• Problem to work on
Given the material below, return only the lines starting at the line with "r²SCAN run on ZnIn4Ga3" and ending at the line with "r2SCAN+U+rVV10 run on", exactly as they appear.

*** Information given

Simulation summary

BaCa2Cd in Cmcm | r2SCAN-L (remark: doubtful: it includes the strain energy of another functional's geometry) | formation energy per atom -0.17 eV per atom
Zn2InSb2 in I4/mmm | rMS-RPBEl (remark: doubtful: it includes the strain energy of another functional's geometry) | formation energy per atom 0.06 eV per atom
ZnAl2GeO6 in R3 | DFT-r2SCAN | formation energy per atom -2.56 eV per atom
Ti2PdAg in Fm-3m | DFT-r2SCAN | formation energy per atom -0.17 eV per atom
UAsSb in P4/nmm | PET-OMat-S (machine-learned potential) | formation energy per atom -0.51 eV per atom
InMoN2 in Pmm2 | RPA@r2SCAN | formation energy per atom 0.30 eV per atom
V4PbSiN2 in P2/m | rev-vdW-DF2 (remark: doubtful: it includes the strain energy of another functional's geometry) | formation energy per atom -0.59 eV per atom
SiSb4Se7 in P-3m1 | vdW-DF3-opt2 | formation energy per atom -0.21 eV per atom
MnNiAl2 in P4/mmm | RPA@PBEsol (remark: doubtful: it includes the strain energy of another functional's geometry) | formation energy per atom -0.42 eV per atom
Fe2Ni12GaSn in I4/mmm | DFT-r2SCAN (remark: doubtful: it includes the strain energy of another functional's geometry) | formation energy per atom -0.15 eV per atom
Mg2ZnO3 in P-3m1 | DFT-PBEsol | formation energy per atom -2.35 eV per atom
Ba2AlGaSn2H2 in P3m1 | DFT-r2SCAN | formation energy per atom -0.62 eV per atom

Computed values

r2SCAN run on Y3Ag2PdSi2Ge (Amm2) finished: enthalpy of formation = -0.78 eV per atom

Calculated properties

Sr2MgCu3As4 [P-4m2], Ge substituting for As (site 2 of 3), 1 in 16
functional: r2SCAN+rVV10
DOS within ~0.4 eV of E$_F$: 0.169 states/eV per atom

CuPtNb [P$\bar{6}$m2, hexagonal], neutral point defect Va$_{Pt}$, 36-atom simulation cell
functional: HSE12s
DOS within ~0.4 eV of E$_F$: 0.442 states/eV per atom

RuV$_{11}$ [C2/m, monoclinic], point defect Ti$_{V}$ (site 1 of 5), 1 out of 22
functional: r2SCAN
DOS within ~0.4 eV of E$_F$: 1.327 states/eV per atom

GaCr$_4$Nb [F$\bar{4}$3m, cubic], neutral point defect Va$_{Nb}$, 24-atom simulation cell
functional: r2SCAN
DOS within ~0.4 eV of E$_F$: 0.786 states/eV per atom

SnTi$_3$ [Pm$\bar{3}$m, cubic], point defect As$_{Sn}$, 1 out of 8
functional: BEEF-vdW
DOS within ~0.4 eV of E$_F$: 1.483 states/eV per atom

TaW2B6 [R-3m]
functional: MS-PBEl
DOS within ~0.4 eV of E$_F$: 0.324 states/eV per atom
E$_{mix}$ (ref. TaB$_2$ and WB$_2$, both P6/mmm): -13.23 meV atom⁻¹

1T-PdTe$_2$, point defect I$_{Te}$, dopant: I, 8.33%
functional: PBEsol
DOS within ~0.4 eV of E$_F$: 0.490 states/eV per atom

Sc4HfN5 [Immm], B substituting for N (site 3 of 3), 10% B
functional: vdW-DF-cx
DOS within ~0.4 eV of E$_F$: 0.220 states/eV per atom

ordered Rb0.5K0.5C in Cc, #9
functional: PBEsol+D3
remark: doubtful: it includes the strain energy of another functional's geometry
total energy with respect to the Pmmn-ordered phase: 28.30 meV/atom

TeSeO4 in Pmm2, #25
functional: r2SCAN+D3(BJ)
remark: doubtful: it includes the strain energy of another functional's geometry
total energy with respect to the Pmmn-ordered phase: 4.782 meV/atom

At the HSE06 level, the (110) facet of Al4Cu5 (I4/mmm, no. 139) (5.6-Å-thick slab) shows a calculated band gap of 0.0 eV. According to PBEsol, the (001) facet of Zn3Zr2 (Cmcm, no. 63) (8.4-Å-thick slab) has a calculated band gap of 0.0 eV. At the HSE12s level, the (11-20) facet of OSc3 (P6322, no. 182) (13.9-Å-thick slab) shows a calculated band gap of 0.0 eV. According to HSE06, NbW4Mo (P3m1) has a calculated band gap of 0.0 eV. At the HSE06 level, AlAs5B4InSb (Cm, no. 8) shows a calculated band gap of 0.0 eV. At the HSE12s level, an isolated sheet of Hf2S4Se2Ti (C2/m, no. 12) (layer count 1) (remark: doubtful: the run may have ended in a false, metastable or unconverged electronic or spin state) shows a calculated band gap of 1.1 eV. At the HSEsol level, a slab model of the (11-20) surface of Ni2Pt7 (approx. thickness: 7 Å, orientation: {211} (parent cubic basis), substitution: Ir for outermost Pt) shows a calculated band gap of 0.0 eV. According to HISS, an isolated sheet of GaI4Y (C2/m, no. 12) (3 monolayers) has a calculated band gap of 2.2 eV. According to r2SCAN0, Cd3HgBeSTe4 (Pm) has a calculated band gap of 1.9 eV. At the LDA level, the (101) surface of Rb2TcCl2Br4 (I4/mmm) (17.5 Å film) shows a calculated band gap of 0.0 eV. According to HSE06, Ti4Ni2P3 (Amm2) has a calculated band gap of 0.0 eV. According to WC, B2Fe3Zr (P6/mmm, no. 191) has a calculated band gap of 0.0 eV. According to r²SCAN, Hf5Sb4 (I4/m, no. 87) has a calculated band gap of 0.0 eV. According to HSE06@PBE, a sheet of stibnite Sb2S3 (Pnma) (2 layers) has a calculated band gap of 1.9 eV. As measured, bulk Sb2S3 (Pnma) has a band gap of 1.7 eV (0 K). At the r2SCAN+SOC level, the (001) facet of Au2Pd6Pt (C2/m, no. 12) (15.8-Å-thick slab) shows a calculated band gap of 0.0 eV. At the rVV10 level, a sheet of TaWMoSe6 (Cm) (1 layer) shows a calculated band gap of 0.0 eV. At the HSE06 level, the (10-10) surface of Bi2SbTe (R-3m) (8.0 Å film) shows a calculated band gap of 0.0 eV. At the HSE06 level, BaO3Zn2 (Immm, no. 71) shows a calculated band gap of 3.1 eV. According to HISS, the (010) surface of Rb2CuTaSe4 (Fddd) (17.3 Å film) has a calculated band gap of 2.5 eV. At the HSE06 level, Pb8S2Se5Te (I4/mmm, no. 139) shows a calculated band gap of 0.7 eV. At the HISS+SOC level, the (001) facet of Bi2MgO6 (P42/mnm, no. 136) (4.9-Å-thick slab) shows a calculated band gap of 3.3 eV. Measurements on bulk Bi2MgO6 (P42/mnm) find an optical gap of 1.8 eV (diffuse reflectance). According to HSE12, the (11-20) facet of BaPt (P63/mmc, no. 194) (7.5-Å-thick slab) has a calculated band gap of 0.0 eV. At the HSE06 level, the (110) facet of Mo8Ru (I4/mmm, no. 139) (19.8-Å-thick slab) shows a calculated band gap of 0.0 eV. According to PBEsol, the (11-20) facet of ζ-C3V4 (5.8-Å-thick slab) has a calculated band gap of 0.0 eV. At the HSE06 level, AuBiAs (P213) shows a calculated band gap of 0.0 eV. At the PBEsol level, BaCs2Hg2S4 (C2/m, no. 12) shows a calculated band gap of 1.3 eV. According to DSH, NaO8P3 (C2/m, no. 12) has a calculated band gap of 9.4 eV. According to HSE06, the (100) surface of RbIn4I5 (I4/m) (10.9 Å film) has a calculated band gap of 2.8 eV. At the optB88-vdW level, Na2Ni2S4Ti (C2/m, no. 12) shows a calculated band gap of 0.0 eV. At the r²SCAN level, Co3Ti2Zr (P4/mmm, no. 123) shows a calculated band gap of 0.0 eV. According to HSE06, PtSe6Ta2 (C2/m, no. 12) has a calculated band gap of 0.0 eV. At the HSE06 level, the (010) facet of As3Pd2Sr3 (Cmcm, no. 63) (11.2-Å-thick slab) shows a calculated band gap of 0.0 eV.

******
*** Information given

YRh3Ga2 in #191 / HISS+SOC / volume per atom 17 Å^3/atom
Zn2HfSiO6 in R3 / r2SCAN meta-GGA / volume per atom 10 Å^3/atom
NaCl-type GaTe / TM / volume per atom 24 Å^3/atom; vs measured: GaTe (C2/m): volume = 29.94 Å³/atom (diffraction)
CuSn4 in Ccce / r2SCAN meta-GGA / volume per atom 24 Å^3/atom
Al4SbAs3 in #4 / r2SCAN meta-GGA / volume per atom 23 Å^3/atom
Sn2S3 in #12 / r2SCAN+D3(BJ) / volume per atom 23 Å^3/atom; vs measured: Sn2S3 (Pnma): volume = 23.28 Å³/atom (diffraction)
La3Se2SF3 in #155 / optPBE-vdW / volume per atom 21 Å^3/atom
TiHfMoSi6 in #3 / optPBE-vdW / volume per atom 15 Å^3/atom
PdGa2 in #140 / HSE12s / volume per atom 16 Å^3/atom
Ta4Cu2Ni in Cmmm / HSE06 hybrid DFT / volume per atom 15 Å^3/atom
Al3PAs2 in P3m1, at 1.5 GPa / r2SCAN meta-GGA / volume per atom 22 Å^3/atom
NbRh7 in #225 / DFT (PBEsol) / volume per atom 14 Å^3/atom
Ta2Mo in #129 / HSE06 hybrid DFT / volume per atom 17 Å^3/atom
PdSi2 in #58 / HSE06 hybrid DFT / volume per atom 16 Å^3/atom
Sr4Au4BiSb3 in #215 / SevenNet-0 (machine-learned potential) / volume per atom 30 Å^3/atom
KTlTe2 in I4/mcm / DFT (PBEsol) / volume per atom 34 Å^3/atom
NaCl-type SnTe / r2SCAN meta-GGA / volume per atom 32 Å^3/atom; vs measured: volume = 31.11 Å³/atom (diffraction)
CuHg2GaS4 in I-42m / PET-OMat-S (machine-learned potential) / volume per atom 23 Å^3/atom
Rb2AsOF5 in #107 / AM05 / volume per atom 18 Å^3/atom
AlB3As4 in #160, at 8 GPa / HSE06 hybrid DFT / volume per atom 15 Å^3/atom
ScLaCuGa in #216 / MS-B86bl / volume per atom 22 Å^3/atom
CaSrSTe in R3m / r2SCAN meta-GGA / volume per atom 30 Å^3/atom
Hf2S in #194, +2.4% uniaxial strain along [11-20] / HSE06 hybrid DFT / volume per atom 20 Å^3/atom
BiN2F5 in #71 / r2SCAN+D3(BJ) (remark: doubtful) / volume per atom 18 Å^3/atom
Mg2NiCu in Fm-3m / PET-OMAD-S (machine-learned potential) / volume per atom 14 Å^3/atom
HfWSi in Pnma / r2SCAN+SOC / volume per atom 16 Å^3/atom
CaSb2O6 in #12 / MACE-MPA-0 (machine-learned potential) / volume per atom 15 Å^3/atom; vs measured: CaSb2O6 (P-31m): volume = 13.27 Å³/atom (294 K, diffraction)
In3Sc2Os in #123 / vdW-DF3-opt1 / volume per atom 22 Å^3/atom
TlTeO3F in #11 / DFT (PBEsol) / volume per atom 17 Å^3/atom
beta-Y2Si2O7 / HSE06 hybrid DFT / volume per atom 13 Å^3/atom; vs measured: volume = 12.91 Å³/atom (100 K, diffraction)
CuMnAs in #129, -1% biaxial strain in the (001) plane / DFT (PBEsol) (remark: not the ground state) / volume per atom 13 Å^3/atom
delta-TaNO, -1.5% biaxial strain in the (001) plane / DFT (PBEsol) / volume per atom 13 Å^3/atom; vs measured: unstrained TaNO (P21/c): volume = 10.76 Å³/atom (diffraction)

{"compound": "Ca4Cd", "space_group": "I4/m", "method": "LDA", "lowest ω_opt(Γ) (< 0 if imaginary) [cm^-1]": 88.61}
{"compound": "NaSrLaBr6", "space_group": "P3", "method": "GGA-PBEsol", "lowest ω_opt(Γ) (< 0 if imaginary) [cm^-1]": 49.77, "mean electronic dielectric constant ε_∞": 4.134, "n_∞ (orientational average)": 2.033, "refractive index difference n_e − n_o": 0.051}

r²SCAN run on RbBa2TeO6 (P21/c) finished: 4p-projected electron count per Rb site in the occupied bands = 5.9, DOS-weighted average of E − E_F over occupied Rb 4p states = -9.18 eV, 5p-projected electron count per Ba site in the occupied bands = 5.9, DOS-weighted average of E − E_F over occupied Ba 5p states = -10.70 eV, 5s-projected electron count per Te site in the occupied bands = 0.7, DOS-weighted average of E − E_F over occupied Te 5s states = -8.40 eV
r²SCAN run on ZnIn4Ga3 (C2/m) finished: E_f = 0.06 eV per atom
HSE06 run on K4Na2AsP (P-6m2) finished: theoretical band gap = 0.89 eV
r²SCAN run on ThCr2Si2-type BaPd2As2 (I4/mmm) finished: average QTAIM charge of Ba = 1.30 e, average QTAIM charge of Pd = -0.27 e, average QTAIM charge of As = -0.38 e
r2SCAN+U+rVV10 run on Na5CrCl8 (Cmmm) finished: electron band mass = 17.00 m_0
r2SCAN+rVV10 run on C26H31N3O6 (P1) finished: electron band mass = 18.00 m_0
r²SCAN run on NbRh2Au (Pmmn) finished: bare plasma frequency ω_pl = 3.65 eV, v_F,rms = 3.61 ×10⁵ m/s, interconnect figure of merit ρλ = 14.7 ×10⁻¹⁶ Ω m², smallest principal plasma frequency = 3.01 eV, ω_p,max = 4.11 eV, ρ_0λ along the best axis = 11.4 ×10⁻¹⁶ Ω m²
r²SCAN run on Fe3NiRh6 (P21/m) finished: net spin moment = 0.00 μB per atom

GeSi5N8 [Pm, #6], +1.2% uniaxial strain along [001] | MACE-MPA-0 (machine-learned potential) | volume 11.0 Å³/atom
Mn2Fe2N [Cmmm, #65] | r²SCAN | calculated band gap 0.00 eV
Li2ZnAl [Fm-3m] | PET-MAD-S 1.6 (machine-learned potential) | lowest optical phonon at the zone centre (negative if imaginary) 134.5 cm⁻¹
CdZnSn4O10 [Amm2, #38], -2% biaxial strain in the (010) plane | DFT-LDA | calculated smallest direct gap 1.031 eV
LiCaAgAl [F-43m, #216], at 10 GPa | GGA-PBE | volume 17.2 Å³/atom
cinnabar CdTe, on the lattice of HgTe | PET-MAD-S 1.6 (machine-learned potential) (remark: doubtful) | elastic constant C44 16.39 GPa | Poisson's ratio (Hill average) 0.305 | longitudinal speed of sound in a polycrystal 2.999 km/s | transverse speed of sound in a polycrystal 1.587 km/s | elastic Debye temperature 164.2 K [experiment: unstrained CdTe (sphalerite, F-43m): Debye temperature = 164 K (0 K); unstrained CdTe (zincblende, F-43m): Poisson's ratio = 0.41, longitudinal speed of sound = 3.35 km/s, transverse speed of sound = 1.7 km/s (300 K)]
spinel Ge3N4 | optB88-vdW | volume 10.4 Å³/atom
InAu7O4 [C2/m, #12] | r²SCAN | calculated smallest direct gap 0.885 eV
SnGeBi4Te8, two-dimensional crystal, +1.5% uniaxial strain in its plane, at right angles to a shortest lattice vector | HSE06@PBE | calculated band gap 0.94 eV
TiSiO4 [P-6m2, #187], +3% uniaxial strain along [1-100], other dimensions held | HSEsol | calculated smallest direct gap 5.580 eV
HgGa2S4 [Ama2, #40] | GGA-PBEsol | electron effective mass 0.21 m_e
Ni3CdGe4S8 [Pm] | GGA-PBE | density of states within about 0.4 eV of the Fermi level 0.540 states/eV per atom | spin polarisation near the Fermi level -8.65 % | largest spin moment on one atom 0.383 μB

******
*** Information given

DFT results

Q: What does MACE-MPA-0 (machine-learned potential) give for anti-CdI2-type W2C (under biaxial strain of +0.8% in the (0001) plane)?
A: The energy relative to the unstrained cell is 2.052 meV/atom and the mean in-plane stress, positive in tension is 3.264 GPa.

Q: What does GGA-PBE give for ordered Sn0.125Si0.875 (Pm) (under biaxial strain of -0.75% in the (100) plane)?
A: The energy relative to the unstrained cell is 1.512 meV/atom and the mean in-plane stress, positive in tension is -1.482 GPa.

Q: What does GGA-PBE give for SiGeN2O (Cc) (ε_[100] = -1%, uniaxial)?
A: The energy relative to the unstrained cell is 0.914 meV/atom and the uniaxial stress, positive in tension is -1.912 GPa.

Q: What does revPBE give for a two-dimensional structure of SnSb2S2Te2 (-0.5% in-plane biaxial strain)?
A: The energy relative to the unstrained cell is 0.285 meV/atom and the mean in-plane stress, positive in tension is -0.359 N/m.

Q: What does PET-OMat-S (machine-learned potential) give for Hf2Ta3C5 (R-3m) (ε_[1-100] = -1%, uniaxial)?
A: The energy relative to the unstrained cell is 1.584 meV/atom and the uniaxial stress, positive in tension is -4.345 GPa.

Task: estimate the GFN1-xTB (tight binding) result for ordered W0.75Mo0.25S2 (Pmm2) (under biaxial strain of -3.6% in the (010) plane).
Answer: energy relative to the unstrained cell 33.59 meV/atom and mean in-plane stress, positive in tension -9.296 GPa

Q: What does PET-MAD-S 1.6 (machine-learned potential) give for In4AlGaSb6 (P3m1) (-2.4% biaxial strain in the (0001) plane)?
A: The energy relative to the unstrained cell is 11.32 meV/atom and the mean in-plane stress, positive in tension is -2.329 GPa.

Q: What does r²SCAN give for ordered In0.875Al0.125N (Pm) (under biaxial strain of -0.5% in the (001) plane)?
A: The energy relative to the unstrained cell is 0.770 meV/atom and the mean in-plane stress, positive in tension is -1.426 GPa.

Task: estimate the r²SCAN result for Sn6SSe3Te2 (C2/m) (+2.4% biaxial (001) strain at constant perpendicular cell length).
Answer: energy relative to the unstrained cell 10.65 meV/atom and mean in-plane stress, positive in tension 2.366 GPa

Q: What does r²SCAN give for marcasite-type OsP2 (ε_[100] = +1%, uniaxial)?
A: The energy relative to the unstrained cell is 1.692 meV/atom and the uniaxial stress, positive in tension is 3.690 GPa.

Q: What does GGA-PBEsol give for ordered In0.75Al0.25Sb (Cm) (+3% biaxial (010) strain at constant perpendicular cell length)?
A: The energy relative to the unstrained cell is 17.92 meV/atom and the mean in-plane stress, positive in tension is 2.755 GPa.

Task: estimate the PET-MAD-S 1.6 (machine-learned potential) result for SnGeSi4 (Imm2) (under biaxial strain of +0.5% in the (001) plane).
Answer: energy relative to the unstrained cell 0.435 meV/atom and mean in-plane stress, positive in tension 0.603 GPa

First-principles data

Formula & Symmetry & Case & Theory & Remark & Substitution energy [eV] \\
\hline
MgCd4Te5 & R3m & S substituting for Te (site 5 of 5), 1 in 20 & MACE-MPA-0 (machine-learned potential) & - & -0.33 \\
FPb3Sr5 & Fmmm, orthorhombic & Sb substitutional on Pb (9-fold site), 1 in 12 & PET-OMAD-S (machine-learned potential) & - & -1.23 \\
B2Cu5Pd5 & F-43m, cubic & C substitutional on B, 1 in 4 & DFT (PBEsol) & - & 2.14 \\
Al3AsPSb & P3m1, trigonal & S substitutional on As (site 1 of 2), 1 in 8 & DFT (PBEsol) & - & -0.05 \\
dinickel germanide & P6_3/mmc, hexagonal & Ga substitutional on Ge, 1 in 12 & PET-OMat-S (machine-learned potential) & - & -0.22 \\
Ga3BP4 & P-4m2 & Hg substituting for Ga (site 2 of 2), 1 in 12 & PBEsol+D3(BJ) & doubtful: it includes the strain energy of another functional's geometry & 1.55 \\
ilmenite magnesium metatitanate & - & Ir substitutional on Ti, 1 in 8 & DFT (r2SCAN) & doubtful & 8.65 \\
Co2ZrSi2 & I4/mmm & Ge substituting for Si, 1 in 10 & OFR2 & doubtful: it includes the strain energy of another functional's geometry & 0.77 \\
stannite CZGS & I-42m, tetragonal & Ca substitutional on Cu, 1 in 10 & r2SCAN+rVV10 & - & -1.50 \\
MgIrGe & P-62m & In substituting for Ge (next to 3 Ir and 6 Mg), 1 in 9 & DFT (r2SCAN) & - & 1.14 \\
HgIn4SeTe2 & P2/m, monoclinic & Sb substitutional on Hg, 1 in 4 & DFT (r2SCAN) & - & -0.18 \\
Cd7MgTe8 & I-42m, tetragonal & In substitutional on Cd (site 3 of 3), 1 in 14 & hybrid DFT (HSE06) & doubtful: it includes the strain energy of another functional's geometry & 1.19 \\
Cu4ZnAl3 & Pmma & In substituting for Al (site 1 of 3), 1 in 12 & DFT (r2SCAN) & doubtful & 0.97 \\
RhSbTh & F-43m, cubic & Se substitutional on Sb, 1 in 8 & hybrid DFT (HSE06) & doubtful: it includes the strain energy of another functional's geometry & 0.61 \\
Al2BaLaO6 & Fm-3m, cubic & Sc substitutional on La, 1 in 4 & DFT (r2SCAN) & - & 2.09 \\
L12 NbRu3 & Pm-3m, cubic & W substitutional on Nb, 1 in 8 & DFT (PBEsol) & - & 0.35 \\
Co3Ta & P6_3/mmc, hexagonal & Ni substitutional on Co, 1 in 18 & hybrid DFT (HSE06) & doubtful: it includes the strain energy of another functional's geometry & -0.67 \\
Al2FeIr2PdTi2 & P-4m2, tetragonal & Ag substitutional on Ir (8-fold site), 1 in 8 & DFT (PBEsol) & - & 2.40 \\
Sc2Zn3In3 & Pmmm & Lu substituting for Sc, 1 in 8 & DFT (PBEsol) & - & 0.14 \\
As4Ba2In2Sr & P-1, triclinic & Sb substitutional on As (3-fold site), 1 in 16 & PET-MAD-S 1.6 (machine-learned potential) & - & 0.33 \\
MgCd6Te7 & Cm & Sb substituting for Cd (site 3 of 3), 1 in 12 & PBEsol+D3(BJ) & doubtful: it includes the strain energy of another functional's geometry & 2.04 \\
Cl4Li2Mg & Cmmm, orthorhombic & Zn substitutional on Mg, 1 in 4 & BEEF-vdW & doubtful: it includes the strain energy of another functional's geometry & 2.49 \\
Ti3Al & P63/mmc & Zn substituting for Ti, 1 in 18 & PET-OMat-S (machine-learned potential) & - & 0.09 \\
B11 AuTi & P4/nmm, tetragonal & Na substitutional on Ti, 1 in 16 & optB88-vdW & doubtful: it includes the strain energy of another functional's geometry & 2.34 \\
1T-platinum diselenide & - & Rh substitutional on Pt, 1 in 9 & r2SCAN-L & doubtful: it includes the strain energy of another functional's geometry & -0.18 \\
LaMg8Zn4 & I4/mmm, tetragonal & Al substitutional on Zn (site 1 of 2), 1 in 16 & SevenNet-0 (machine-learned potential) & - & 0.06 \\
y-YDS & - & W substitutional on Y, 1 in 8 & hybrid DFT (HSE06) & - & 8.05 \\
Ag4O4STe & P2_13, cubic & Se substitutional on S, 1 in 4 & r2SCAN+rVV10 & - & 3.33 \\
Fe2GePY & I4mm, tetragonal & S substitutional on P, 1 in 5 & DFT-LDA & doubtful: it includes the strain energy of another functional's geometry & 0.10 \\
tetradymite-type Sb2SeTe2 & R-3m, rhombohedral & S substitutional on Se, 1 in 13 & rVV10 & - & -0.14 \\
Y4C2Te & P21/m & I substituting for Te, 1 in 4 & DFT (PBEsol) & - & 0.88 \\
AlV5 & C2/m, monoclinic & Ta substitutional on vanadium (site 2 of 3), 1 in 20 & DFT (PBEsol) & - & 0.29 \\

******

• Solution to this exercise
r²SCAN run on ZnIn4Ga3 (C2/m) finished: E_f = 0.06 eV per atom
HSE06 run on K4Na2AsP (P-6m2) finished: theoretical band gap = 0.89 eV
r²SCAN run on ThCr2Si2-type BaPd2As2 (I4/mmm) finished: average QTAIM charge of Ba = 1.30 e, average QTAIM charge of Pd = -0.27 e, average QTAIM charge of As = -0.38 e
r2SCAN+U+rVV10 run on Na5CrCl8 (Cmmm) finished: electron band mass = 17.00 m_0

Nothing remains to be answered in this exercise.